Oral Candidacy - Tomer Levinboim
|Start:||8/20/2015 at 2:00PM|
|End:||8/20/2015 at 5:00PM|
|Location:||315 Stinson Remick|
Faculty and students are welcome to attend the presentation portion of the defense.
August 20, 2015 315 Stinson Remick 2:00pm
Adviser: Dr. David Chiang
Dr. Kevin Knight Dr. Tijana Milenkovic Dr. Dong Wang Dr, Tim Weninger
"Better Exploiting Translation Invertibility and Transitivity in Low-Resource Machine Translation"
Proposed thesis: Translation invertibility and transitivity can be better exploited in machine translation (and in particular, low-resource machine translation), while keeping the underlying algorithms computationally efficient.
Overview: Our intuition about translation tells us it is both invertible and transitive. That is, that the process of translating a sentence from some language and then back should likely yield the original sentence (hence translation is invertible) and that carefully translating from (say) French to English and then from English to Spanish, should likely yield a valid Spanish-to-French translation (hence, translation is transitive).

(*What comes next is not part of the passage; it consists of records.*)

Relaxed structures: P213 PdGa(110) on R-3m As(0001)

4 cells of PdGa(110) on 11 of As(0001), with [001] along [41-50]; the film is strained by +3.2% and −3.2% in the plane and +0.3% along its normal. The learned potential PET-MAD placed the film on the substrate, for up to three pairs of terminations. DFT then relaxed up to 6 Å on each side of the interface, with the rest of the substrate held and the rest of the film rigid, and the same atoms of each slab alone.

The interface (88 As, 64 Ga and 64 Pd atoms), relaxed in r2SCAN+rVV10:
216
Lattice="-1.8827 9.7827 0 -13.1787 -3.2609 0 0 0 40.32" pbc="T T F"
As -13.174 -3.258 6.774
As -11.291 0.003 6.774
As -7.526 0.003 6.774
As -3.761 0.003 6.774
As -13.174 3.264 6.774
As -9.409 3.264 6.774
As -5.643 3.264 6.774
As -1.878 3.264 6.774
As -11.291 6.525 6.774
As -7.526 6.525 6.774
As -3.76 6.525 6.774
As -11.292 -2.171 8.068
As -13.175 1.09 8.068
As -9.409 1.09 8.068
As -5.644 1.09 8.068
As -1.879 1.09 8.068
As -11.292 4.351 8.068
As -7.527 4.351 8.068
As -3.761 4.351 8.068
As -9.409 7.612 8.068
As -5.644 7.612 8.068
As -1.879 7.612 8.068
As -13.178 -1.087 10.366
As -9.413 -1.087 10.366
As -5.647 -1.087 10.366
As -11.295 2.174 10.366
As -7.53 2.174 10.366
As -3.765 2.174 10.366
As -13.178 5.435 10.366
As -9.413 5.435 10.366
As -5.647 5.435 10.366
As -1.882 5.435 10.366
As -3.765 8.696 10.366
As -11.296 0 11.646
As -7.531 0 11.646
As -3.765 0 11.646
As 0 0 11.646
As -13.179 3.261 11.646
As -9.413 3.261 11.646
As -5.648 3.261 11.646
As -1.883 3.261 11.646
As -11.296 6.522 11.646
As -7.531 6.522 11.646
As -3.765 6.522 11.646
As -11.296 -2.174 13.937
As -13.179 1.087 13.937
As -9.413 1.087 13.937
As -5.648 1.087 13.937
As -1.883 1.087 13.937
As -11.296 4.348 13.937
As -7.531 4.348 13.937
As -3.765 4.348 13.937
As -9.413 7.609 13.937
As -5.648 7.609 13.937
As -1.883 7.609 13.937
As -9.43 -1.097 15.193
As -5.638 -1.097 15.229
As -11.294 2.179 15.222
As -7.517 2.181 15.216
As -3.771 2.178 15.204
As -13.187 5.435 15.202
As -9.415 5.416 15.239
As -5.648 5.428 15.22
As -1.881 5.439 15.215
As -13.225 -1.074 15.274
As -3.757 8.698 15.26
As -7.624 0.054 17.291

Although requiring these two properties from a Machine Translation (MT) system seems reasonable, existing approaches have either not utilized them, or failed to utilize them effectively. In particular, the most successful and prevalent Statistical MT approach, phrase-based MT, is entirely based on a string rewriting and re-ordering mechanism whose construction does not take these properties into account. Therefore, I propose to improve the output quality of phrase-based MT systems by developing efficient and effective invertibility and transitivity based machine learning (ML) techniques that can be integrated along the MT pipeline.
Using invertibility and transitivity seem especially appealing due to their abstract mathematical nature and the fact that they are properties of translation and not of any particular language. In contrast, many other approaches try to add linguistic knowledge (such as syntax, morphology, or semantics) which requires high quality manually annotated data to model and whose intergration into the MT pipeline often complicates the underlying ML algorithms. Such problems and others are further exacerbated for language-pairs that suffer from small amounts of training data (low-resource).
In the talk, I will discuss my existing invertibility and transitivity based contributions to SMT, as well as propose three new contributions along the MT pipeline, which together will serve to support my proposed thesis.